What is it? HYSA are essentially savings accounts with higher yield percentages, so you earn more interest relative to traditional, brick-and-mortar banks (i.e. Bank of America, Citibank, Chase, Wells Fargo, etc). HYSAs are great vehicle to park the cash that needs to be relatively easily accessible while maximizing the return, especially since these are lower risk. 

Tax-Advantaged Retirement Accounts

Pros:

  • Tax advantages
    • Tax-deferred
    • Tax-free withdrawals/gains

Cons:

  • Withdraw penalties if before retiring age
  • Withdrawing restrictions
  • Account contribution limit

Examples:

  • Roth IRA
  • 401(k)
  • HSA – Health Savings Account:

Tax-Advantaged Retirement Accounts – what a mouthful! Let’s dive right in! These accounts offer some kind of tax advantage; however, because these accounts have tax advantages, they also come with certain limitations. 

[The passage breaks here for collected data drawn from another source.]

Relaxed structures from a DFT study of interstitial Cu at the 30° Shockley partial in Si (Fd-3m)

They can include metastable forms and reference structures, such as a clean host or a free molecule. Learned potentials proposed many of the starting structures, and made any amorphous part.

The defect in the dipole's cell (CuSi576, charge -3), relaxed in r2SCAN:
577
Lattice="20.5541 -18.8822 0.9265 19.5229 18.8822 -0.7957 0 0 15.3992" pbc="T T T"
Si 11.986 9.031 -0.323
Si 27.564 9.823 -0.266
Si 16.491 5.888 -0.16
Si 25.375 6.67 -0.182
Si 25.357 9.019 -0.187
Si 14.226 9.813 -0.208
Si 14.252 12.18 -0.183
Si 21.01 2.74 -0.056
Si 16.545 3.532 -0.092
Si 23.219 3.53 -0.082
Si 23.164 5.882 -0.134
Si 18.716 6.669 -0.132
Si 18.698 9.025 -0.145
Si 20.923 9.807 -0.139
Si 20.933 12.163 -0.107
Si 23.154 12.948 -0.132
Si 16.493 12.957 -0.117
Si 23.191 15.304 -0.062
Si 16.557 15.317 -0.038
Si 18.799 16.106 -0.013
Si 12.382 -0.415 0.147
Si 18.913 -0.401 0.079
Si 14.553 0.388 0.073
Si 21.117 0.386 0.056
Si 25.755 -2.747 0.24
Si 12.429 -2.781 0.274
Si 28.08 -6.668 0.396
Si 10.288 -6.035 0.44
Si 10.288 -3.726 0.442
Si 30.319 -3.446 0.432
Si 30.312 -5.845 0.517
Si 8.048 -6.727 0.558
Si 5.876 -2.775 0.675
Si 32.558 -2.701 0.79
Si 5.954 -0.394 0.852
Si 3.789 0.407 0.944
Si 39.551 -0.409 1.074
Si 37.361 0.394 1.125
Si 32.752 -0.375 1.216
Si 4.065 2.762 1.166
Si 6.334 3.529 1.248
Si 6.379 5.894 1.322
Si 33.112 3.604 1.437
Si 33.13 5.943 1.48
Si 8.627 6.651 1.515
Si 28.696 6.713 1.604
Si 28.686 9.053 1.63
Si 10.876 9.841 1.579
Si 9.19 -0.624 1.723
Si 10.949 2.693 1.676
Si 30.901 2.864 1.65
Si 13.13 5.88 1.675
Si 26.498 5.895 1.731
Si 15.348 9.032 1.729
Si 24.248 9.799 1.747
Si 24.341 2.743 1.842
Si 13.172 3.517 1.758
Si 26.541 3.541 1.78
Si 19.833 5.881 1.801
Si 15.36 6.67 1.75
Si 22.051 6.664 1.792
Si 22.03 9.017 1.782
Si 17.581 9.812 1.777
Si 24.251 12.148 1.775
Si 17.6 12.172 1.809
Si 19.831 12.953 1.828
Si 28.821 -0.386 1.93
Si 24.468 0.389 1.934
Si 17.672 2.742 1.854
Si 19.889 3.527 1.859
Si 19.886 15.311 1.904
Si 22.112 16.105 1.888
Si 15.599 -0.403 2.044
Si 22.265 -0.401 1.974
Si 11.251 0.368 2.045
Si 17.803 0.39 2.002
Si 17.962 -16.117 2.098
Si 20.188 -15.321 2.082
Si 20.18 -3.538 2.116
Si 15.731 -2.757 2.135
Si 22.397 -2.754 2.118
Si 20.241 -12.964 2.155
Si 15.82 -12.16 2.206
Si 22.471 -12.18 2.172
Si 15.824 -9.812 2.234
Si 22.489 -9.82 2.201
Si 18.04 -9.029 2.198
Si 24.721 -9.041 2.247
Si 18.02 -6.677 2.187
Si 24.711 -6.678 2.224
Si 13.575 -5.909 2.25
Si 20.236 -5.892 2.175
Si 13.533 -3.556 2.2
Si 26.9 -3.525 2.207
Si 26.941 -5.887 2.295
Si 9.172 -2.884 2.333
Si 29.125 -2.708 2.292
Si 30.872 0.605 2.272
Si 29.199 -9.849 2.397
Si 11.386 -9.065 2.35
Si 11.377 -6.727 2.376
Si 31.452 -6.664 2.462
Si 6.94 -5.957 2.502
Si 6.963 -3.618 2.55
Si 33.694 -5.899 2.657
Si 33.746 -3.53 2.71
Si 7.258 0.363 2.702
Si 36.01 -2.77 2.82
Si 2.719 -0.408 2.864
Si 0.528 0.397 2.916
Si 36.263 -0.413 3.031
Si 34.096 0.401 3.103
Si 7.48 2.705 3.155
Si 34.201 2.77 3.316
Si 32.024 6.716 3.423
Si 9.751 3.435 3.535
Si 29.787 3.713 3.539
Si 9.752 5.825 3.473
Si 29.784 6.022 3.541
Si 11.988 9.028 3.53
Si 11.987 6.65 3.576
Si 14.225 9.818 3.644
Si 27.577 9.811 3.582
Si 14.313 2.733 3.723
Si 27.647 2.766 3.706
Si 16.486 5.883 3.69
Si 23.174 5.882 3.714
Si 18.712 6.667 3.718
Si 25.386 6.673 3.664
Si 18.698 9.024 3.704
Si 25.363 9.023 3.661
Si 20.923 9.807 3.711
Si 14.243 12.188 3.667
Si 20.94 12.165 3.741
Si 16.487 12.959 3.737
Si 23.163 12.951 3.716
Si 27.693 0.397 3.832
Si 21.018 2.741 3.791
Si 16.538 3.525 3.759
Si 23.226 3.528 3.766
Si 16.548 15.319 3.815
Si 23.215 15.308 3.784
Si 18.787 16.106 3.844
Si 18.952 -0.398 3.919
Si 25.519 -0.399 3.905
Si 21.155 0.389 3.897
Si 21.276 -16.117 3.999
Si 16.882 -15.309 4.047
Si 23.518 -15.323 4.025
Si 19.059 -2.752 4.031
Si 14.444 0.385 3.952
Si 16.919 -12.955 4.113
Si 23.578 -12.963 4.1
Si 19.139 -12.171 4.089
Si 19.15 -9.816 4.12
Si 21.373 -9.034 4.124
Si 21.354 -6.678 4.109
Si 16.907 -5.895 4.113
Si 23.579 -5.898 4.134
Si 16.852 -3.543 4.059
Si 23.526 -3.542 4.065
Si 12.421 -2.777 4.131
Si 25.746 -2.746 4.099
Si 12.232 -0.432 4.052
Si 25.821 -12.188 4.164
Si 12.508 -9.834 4.247
Si 25.846 -9.82 4.185
Si 14.714 -9.032 4.169
Si 14.697 -6.683 4.163
Si 28.092 -6.655 4.246
Si 28.086 -9.035 4.296
Si 10.245 -5.915 4.297
Si 30.332 -5.836 4.345
Si 10.229 -3.553 4.306
Si 30.345 -3.448 4.276
Si 8.045 -6.725 4.409
Si 5.919 -2.794 4.518
Si 32.633 -2.728 4.637
Si 6.134 -0.432 4.642
Si 3.926 0.389 4.75
Si 30.926 0.616 4.725
Si 32.983 -0.396 5.011
Si 39.486 -0.408 4.957
Si 37.289 0.394 5.012
Si 4.085 2.754 5.006
Si 6.349 3.519 5.081
Si 6.388 5.888 5.163
Si 33.129 3.618 5.254
Si 33.137 5.954 5.327
Si 30.928 2.868 5.373
Si 8.633 6.651 5.36
Si 10.872 9.847 5.427
Si 10.922 2.678 5.543
Si 13.121 5.868 5.528
Si 28.689 6.725 5.5
Si 28.684 9.061 5.503
Si 13.157 3.501 5.613
Si 26.534 3.545 5.63
Si 19.835 5.882 5.648
Si 26.493 5.899 5.587
Si 15.355 6.661 5.6
Si 22.053 6.663 5.638
Si 15.348 9.025 5.577
Si 22.03 9.016 5.63
Si 17.581 9.808 5.626
Si 24.247 9.798 5.595
Si 24.247 12.146 5.629
Si 28.976 -0.355 5.692
Si 17.677 2.743 5.7
Si 24.336 2.745 5.7
Si 19.892 3.528 5.706
Si 17.602 12.168 5.655
Si 19.835 12.953 5.674
Si 19.894 15.311 5.747
Si 22.123 16.106 5.729
Si 15.63 -0.404 5.85
Si 17.825 0.391 5.825
Si 24.44 0.392 5.827
Si 20.18 -15.321 5.939
Si 22.244 -0.402 5.851
Si 17.951 -16.119 5.955
Si 20.237 -12.963 6.008
Si 22.467 -12.175 6.025
Si 18.041 -9.027 6.05
Si 18.018 -6.675 6.041
Si 20.234 -5.892 6.028
Si 13.539 -3.559 6.048
Si 20.176 -3.538 5.968
Si 15.735 -2.757 5.977
Si 22.391 -2.755 5.971
Si 11.098 0.348 5.994
Si 15.825 -12.155 6.053
Si 15.825 -9.807 6.085
Si 22.49 -9.815 6.052
Si 24.724 -9.033 6.099
Si 24.717 -6.67 6.074
Si 13.579 -5.911 6.092
Si 26.951 -5.876 6.144
Si 26.916 -3.508 6.058
Si 29.154 -2.688 6.127
Si 29.199 -9.849 6.247
Si 11.386 -9.068 6.176
Si 11.381 -6.731 6.177
Si 31.439 -6.653 6.314
Si 9.146 -2.873 6.312
Si 6.935 -5.961 6.357
Si 6.946 -3.623 6.43
Si 33.685 -5.892 6.513
Si 33.722 -3.523 6.59
Si 35.988 -2.765 6.673
Si 2.776 -0.406 6.66
Si 0.58 0.396 6.723
Si 7.097 0.392 6.656
Si 36.15 -0.4 6.929
Si 9.148 -0.62 6.967
Si 33.942 0.417 7.03
Si 7.451 2.723 7.025
Si 34.154 2.78 7.163
Si 9.745 5.832 7.326
Si 32.026 6.719 7.273
Si 9.736 3.445 7.391
Si 29.84 3.558 7.368
Si 29.823 5.915 7.381
Si 11.982 6.653 7.424
Si 11.986 9.032 7.377
Si 27.563 9.824 7.434
Si 27.653 2.767 7.549
Si 16.491 5.887 7.539
Si 25.374 6.674 7.515
Si 25.357 9.022 7.511
Si 14.226 9.813 7.489
Si 14.249 12.181 7.514
Si 27.842 0.419 7.635
Si 14.326 2.733 7.569
Si 21.01 2.74 7.643
Si 16.545 3.531 7.607
Si 23.219 3.53 7.618
Si 23.165 5.882 7.565
Si 18.717 6.669 7.567
Si 18.699 9.025 7.554
Si 20.923 9.806 7.56
Si 20.934 12.163 7.592
Si 23.155 12.948 7.568
Si 16.492 12.956 7.581
Si 23.194 15.304 7.639
Si 25.629 -0.393 7.727
Si 16.55 15.316 7.659
Si 18.795 16.106 7.684
Si 21.288 -16.118 7.842
Si 12.383 -0.415 7.847
Si 18.912 -0.401 7.778
Si 14.553 0.388 7.772
Si 21.116 0.386 7.757
Si 16.858 -15.32 7.9
Si 23.53 -15.326 7.866
Si 23.583 -12.966 7.944
Si 19.132 -12.176 7.941
Si 16.843 -3.541 7.91
Si 23.531 -3.535 7.911
Si 19.049 -2.753 7.882
Si 25.755 -2.743 7.947
Si 16.908 -12.962 7.966
Si 25.826 -12.194 8.009
Si 19.148 -9.819 7.97
Si 25.847 -9.824 8.033
Si 14.709 -9.034 8.02
Si 21.373 -9.034 7.974
Si 14.686 -6.685 8.016
Si 21.358 -6.676 7.958
Si 16.898 -5.894 7.965
Si 23.584 -5.893 7.984
Si 12.429 -2.781 7.974
Si 12.493 -9.817 8.098
Si 28.084 -9.036 8.146
Si 28.085 -6.656 8.1
Si 10.289 -6.035 8.14
Si 10.289 -3.726 8.142
Si 30.32 -3.438 8.142
Si 30.32 -5.83 8.203
Si 8.048 -6.726 8.258
Si 5.879 -2.776 8.376
Si 32.594 -2.714 8.521
Si 5.956 -0.395 8.551
Si 3.792 0.407 8.642
Si 39.544 -0.408 8.769
Si 37.35 0.394 8.822
Si 4.066 2.762 8.866
Si 6.335 3.529 8.947
Si 32.821 -0.373 8.972
Si 6.379 5.894 9.021
Si 33.11 3.606 9.131
Si 33.131 5.945 9.179
Si 8.627 6.652 9.215
Si 30.896 2.882 9.335
Si 28.694 6.719 9.306
Si 28.685 9.056 9.332
Si 10.871 9.846 9.276
Si 9.19 -0.624 9.423
Si 10.949 2.693 9.376
Si 13.13 5.88 9.374
Si 26.496 5.901 9.427
Si 15.36 6.67 9.449
Si 15.348 9.032 9.428
Si 24.248 9.799 9.447
Si 24.343 2.745 9.542
Si 13.172 3.518 9.457
Si 26.539 3.55 9.477
Si 19.833 5.881 9.501
Si 22.051 6.664 9.492
Si 22.031 9.017 9.482
Si 17.581 9.811 9.476
Si 24.251 12.148 9.475
Si 17.599 12.171 9.509
Si 19.83 12.953 9.526
Si 28.827 -0.368 9.645
Si 24.475 0.39 9.636
Si 17.672 2.742 9.554
Si 19.889 3.527 9.559
Si 19.882 15.311 9.602
Si 22.11 16.105 9.586
Si 15.598 -0.403 9.743
Si 22.268 -0.4 9.672
Si 11.251 0.368 9.744
Si 17.801 0.39 9.701
Si 17.96 -16.119 9.797
Si 20.187 -15.322 9.781
Si 20.177 -3.537 9.813
Si 15.73 -2.756 9.835
Si 22.391 -2.753 9.815
Si 20.241 -12.965 9.854
Si 15.821 -12.159 9.906
Si 22.471 -12.18 9.871
Si 15.824 -9.81 9.934
Si 22.489 -9.82 9.901
Si 18.04 -9.028 9.898
Si 24.721 -9.039 9.947
Si 18.02 -6.676 9.886
Si 24.71 -6.677 9.924
Si 20.236 -5.891 9.875
Si 13.533 -3.556 9.9
Si 26.894 -3.52 9.913
Si 30.893 0.627 9.933
Si 13.575 -5.908 9.95
Si 26.94 -5.884 10
Si 9.174 -2.885 10.034
Si 29.117 -2.698 10.002
Si 29.197 -9.848 10.099
Si 11.386 -9.064 10.051
Si 11.377 -6.725 10.076
Si 31.441 -6.654 10.163
Si 6.941 -5.957 10.202
Si 6.964 -3.618 10.251
Si 33.69 -5.901 10.356
Si 33.726 -3.535 10.439
Si 7.258 0.363 10.402
Si 35.999 -2.773 10.517
Si 2.72 -0.408 10.559
Si 0.531 0.396 10.61
Si 36.271 -0.417 10.741
Si 34.104 0.378 10.838
Si 7.48 2.704 10.855
Si 34.192 2.759 11.006
Si 32.025 6.715 11.124
Si 9.751 3.435 11.235
Si 29.788 3.712 11.235
Si 9.751 5.826 11.172
Si 29.784 6.021 11.24
Si 11.985 9.032 11.228
Si 11.985 6.653 11.273
Si 14.224 9.817 11.342
Si 27.578 9.81 11.285
Si 14.312 2.734 11.422
Si 27.643 2.776 11.401
Si 16.486 5.884 11.39
Si 23.174 5.882 11.414
Si 18.712 6.667 11.418
Si 25.385 6.674 11.364
Si 18.697 9.024 11.404
Si 25.363 9.024 11.361
Si 20.923 9.807 11.41
Si 14.242 12.185 11.37
Si 20.939 12.165 11.44
Si 23.162 12.95 11.416
Si 16.486 12.957 11.437
Si 27.698 0.418 11.543
Si 21.018 2.741 11.491
Si 16.537 3.526 11.459
Si 23.227 3.528 11.465
Si 16.538 15.316 11.518
Si 23.213 15.308 11.483
Si 18.78 16.106 11.54
Si 18.951 -0.399 11.617
Si 25.527 -0.395 11.605
Si 21.154 0.388 11.594
Si 21.275 -16.118 11.698
Si 16.876 -15.316 11.744
Si 23.518 -15.324 11.724
Si 19.059 -2.752 11.73
Si 14.444 0.385 11.652
Si 16.916 -12.96 11.813
Si 23.578 -12.964 11.799
Si 19.137 -12.175 11.789
Si 19.148 -9.818 11.819
Si 21.372 -9.035 11.823
Si 21.354 -6.678 11.807
Si 16.907 -5.895 11.813
Si 23.578 -5.897 11.835
Si 16.852 -3.543 11.758
Si 23.52 -3.539 11.759
Si 12.422 -2.776 11.831
Si 25.734 -2.741 11.8
Si 12.232 -0.431 11.752
Si 25.82 -12.189 11.864
Si 12.509 -9.835 11.947
Si 25.845 -9.821 11.885
Si 14.715 -9.031 11.869
Si 14.697 -6.683 11.863
Si 28.083 -9.035 11.998
Si 28.088 -6.656 11.95
Si 10.245 -5.915 11.998
Si 10.23 -3.553 12.007
Si 30.325 -3.451 11.983
Si 8.045 -6.726 12.11
Si 30.324 -5.836 12.054
Si 5.917 -2.794 12.217
Si 6.133 -0.432 12.341
Si 32.604 -2.733 12.373
Si 3.925 0.389 12.448
Si 30.932 0.613 12.392
Si 39.496 -0.408 12.652
Si 37.305 0.393 12.715
Si 4.085 2.754 12.705
Si 32.958 -0.419 12.762
Si 6.348 3.518 12.78
Si 6.387 5.887 12.862
Si 33.13 3.608 12.954
Si 33.138 5.946 13.025
Si 30.929 2.859 13.068
Si 8.632 6.65 13.06
Si 10.87 9.849 13.127
Si 10.921 2.678 13.243
Si 13.12 5.87 13.226
Si 28.692 6.718 13.203
Si 28.686 9.055 13.205
Si 13.156 3.502 13.312
Si 26.535 3.548 13.33
Si 19.835 5.882 13.348
Si 26.492 5.899 13.287
Si 15.354 6.663 13.299
Si 22.053 6.664 13.337
Si 15.346 9.026 13.277
Si 22.03 9.016 13.33
Si 17.581 9.807 13.326
Si 24.247 9.796 13.296
Si 24.246 12.145 13.329
Si 29.006 -0.359 13.423
Si 17.676 2.744 13.4
Si 24.337 2.745 13.399
Si 19.892 3.528 13.405
Si 17.602 12.167 13.356
Si 19.834 12.952 13.373
Si 19.889 15.31 13.444
Si 22.119 16.106 13.426
Si 15.63 -0.404 13.549
Si 22.242 -0.403 13.547
Si 17.825 0.391 13.524
Si 24.436 0.391 13.522
Si 20.179 -15.322 13.637
Si 17.951 -16.119 13.654
Si 20.236 -12.964 13.707
Si 22.466 -12.177 13.724
Si 18.041 -9.028 13.749
Si 18.018 -6.676 13.74
Si 20.234 -5.893 13.727
Si 13.54 -3.559 13.748
Si 20.176 -3.539 13.667
Si 26.908 -3.51 13.746
Si 15.736 -2.757 13.677
Si 22.391 -2.755 13.67
Si 11.098 0.348 13.694
Si 15.825 -12.158 13.752
Si 15.825 -9.809 13.784
Si 22.489 -9.818 13.751
Si 24.721 -9.035 13.798
Si 24.716 -6.672 13.774
Si 13.58 -5.911 13.792
Si 26.945 -5.878 13.847
Si 29.159 -2.694 13.845
Si 29.199 -9.85 13.946
Si 11.387 -9.069 13.875
Si 11.381 -6.732 13.877
Si 31.437 -6.653 14.024
Si 9.145 -2.872 14.012
Si 6.934 -5.96 14.057
Si 6.944 -3.623 14.129
Si 33.688 -5.899 14.219
Si 33.724 -3.533 14.298
Si 35.987 -2.766 14.38
Si 2.775 -0.406 14.359
Si 0.582 0.395 14.424
Si 7.094 0.392 14.355
Cu 31.117 -1.089 14.625
Si 36.171 -0.403 14.63
Si 9.147 -0.619 14.666
Si 33.964 0.417 14.744
Si 7.451 2.723 14.725
Si 34.156 2.782 14.868
Si 9.745 5.832 15.026
Si 32.026 6.713 14.972
Si 9.735 3.445 15.091
Si 29.845 3.533 15.075
Si 29.827 5.897 15.083
Si 11.982 6.653 15.124
Si 27.651 2.76 15.247
Si 27.825 0.413 15.332
Si 14.326 2.734 15.268
Si 25.615 -0.397 15.421
Si 21.287 -16.118 15.542
Si 16.859 -15.319 15.6
Si 23.528 -15.327 15.565
Si 23.582 -12.968 15.642
Si 19.132 -12.176 15.64
Si 16.844 -3.541 15.611
Si 23.532 -3.537 15.611
Si 19.052 -2.753 15.582
Si 16.909 -12.962 15.665
Si 25.824 -12.197 15.708
Si 19.149 -9.819 15.67
Si 25.845 -9.83 15.732
Si 14.708 -9.036 15.719
Si 21.373 -9.035 15.674
Si 14.687 -6.687 15.715
Si 21.358 -6.677 15.657
Si 16.898 -5.895 15.664
Si 23.583 -5.895 15.683
Si 12.493 -9.822 15.796
Si 28.079 -9.042 15.844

Roth IRA: Using post-tax money to contribute, the money contributed can provide tax-free growth and tax-free withdrawals. The limitation: you can only contribute up to $6,000 per year. Also, if filing as Single, you have to make less than $140,000 per year to contribute to this account. The pro? You can contribute up to the tax day for that year. For example, the deadline to file your taxes for 2021 is April 18, 2022, you have until that day to contribute for the year of 2021. 

401(k): You’re able to contribute with pre-tax money, lowering the amount you’ll actually be taxed on. The limitation: you can only contribute up to $20,500 per year. The best part of this is that if your employer provides a W-2, it is likely your employer has a benefit where they provide some sort of match. This will be different at every company.

Health Savings Account (HSA): This account is great, triple threat: pre-tax contributions, tax-free growth, and tax-free withdrawals. The limitation: you can only contribute up to $3,500 per year, your investment choices could be quite limited depending on where your HSA is parked, and you can only use the funds in this account for health-related expenses.

Non-Taxed Advantaged Accounts

Pros:

  • Flexible/no restrictions on withdrawing
  • No contribution limit

Cons:

  • No tax advantages
    • Tax-deferred,
    • Tax free gains,
    • Tax free withdrawal

Examples:

  • Fidelity
  • Vanguard
  • E*Trade
  • Robinhood
  • TD Ameritrade

Non-Taxed Advantaged Accounts: contribute using post-tax money that could be taxed on the growth (capital gains) and withdrawals. The pro? No limitations on withdrawals – you can withdraw however and whenever your heart desires!